- [THE TASK]:
Use the report on copper prices to answer these questions briefly.
1. Which two countries issued a statement promising firm details of a debt-rescue plan for the euro zone?
2. At what price per pound did copper for December delivery end at Comex on Friday?
3. By what percentage did copper tumble in the third quarter?

- [TEXT PASSAGE]:
:::::
Strong day for base metals


Copper remains the biggest gainers in the broader metals complex on Friday

Red metal prices at Comex ended substantially higher on Friday, 21 October 2011. Copper was among the biggest gainers in the broader metals complex on Friday but registered substantial weekly losses. Traders retuned back to commodities on Friday on thoughts that recent selling in commodities was overdone. The weak dollar helped prices go up. Investors cautiously welcomed a statement from France and Germany promising to provide firm details of a debt-rescue plan for the euro zone in the next few days.



Copper for December delivery ended higher by 17 cents (5.4%) at $3.23 a pound at Comex on Friday. For the week, copper shed 5.3%. In the third quarter, copper tumbled 26%, the most since 2008. The metal touched a 14-month low of $2.994 on 3 October, 2011. Copper has slumped 30% from a record $4.6575 a pound on 15 February 2011.
:::::
- [SOURCE MATERIAL]:

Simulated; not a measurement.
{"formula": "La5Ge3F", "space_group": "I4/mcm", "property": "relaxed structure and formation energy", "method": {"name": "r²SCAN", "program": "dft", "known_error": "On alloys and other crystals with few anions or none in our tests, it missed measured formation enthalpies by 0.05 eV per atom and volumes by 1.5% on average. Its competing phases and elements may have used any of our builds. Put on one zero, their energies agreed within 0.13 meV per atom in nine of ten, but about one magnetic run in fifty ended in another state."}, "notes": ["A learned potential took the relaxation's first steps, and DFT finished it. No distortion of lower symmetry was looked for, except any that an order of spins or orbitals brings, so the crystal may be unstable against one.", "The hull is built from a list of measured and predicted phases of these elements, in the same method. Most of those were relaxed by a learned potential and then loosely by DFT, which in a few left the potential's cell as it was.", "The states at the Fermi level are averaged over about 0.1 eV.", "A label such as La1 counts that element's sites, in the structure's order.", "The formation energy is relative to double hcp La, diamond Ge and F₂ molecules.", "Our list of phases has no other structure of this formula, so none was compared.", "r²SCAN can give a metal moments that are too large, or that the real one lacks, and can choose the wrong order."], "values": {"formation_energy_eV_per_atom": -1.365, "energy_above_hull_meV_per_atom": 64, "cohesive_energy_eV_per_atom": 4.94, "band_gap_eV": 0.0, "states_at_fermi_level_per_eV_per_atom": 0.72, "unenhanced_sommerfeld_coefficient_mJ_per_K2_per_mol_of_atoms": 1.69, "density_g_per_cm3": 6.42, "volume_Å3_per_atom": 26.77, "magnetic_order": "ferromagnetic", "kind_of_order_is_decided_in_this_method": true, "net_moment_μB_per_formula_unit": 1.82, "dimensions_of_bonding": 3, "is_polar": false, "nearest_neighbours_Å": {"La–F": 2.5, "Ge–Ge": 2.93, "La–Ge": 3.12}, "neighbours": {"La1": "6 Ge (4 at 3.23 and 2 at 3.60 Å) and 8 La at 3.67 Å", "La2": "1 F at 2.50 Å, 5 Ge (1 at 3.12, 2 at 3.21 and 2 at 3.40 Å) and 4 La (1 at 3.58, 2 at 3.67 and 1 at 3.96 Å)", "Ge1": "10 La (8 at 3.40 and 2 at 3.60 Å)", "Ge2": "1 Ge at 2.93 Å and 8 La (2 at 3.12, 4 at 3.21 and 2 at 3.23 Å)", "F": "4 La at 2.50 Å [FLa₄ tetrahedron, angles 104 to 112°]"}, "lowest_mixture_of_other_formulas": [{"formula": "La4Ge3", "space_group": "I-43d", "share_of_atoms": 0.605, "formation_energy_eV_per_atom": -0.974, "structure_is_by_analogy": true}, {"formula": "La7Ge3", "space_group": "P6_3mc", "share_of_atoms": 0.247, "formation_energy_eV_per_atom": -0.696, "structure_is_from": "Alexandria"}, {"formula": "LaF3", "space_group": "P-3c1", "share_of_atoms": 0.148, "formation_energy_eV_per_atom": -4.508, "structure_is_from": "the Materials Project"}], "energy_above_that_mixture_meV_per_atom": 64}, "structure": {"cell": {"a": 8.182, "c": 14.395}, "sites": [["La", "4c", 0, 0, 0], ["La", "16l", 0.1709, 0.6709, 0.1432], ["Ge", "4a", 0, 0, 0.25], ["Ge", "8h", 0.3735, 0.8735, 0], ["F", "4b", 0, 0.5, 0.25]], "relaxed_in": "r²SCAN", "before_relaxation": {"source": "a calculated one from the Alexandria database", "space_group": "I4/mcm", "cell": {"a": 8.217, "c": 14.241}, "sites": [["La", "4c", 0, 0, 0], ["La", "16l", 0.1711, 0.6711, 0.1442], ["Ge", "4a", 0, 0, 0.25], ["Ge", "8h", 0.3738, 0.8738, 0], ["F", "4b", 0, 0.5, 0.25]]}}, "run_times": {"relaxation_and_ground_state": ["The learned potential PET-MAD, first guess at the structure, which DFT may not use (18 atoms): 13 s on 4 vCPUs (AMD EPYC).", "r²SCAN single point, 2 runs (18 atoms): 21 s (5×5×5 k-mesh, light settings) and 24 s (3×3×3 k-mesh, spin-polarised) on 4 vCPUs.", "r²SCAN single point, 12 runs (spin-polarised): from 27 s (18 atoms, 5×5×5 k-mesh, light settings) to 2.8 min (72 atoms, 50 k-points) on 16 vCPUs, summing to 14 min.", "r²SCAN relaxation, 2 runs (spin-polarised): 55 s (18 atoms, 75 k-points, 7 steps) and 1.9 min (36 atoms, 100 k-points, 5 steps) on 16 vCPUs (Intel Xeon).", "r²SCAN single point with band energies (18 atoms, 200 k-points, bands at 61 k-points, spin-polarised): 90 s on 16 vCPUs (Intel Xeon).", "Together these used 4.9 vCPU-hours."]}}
:::::
- [EXERCISE SOLUTION]:
1. France and Germany
2. $3.23 a pound
3. 26%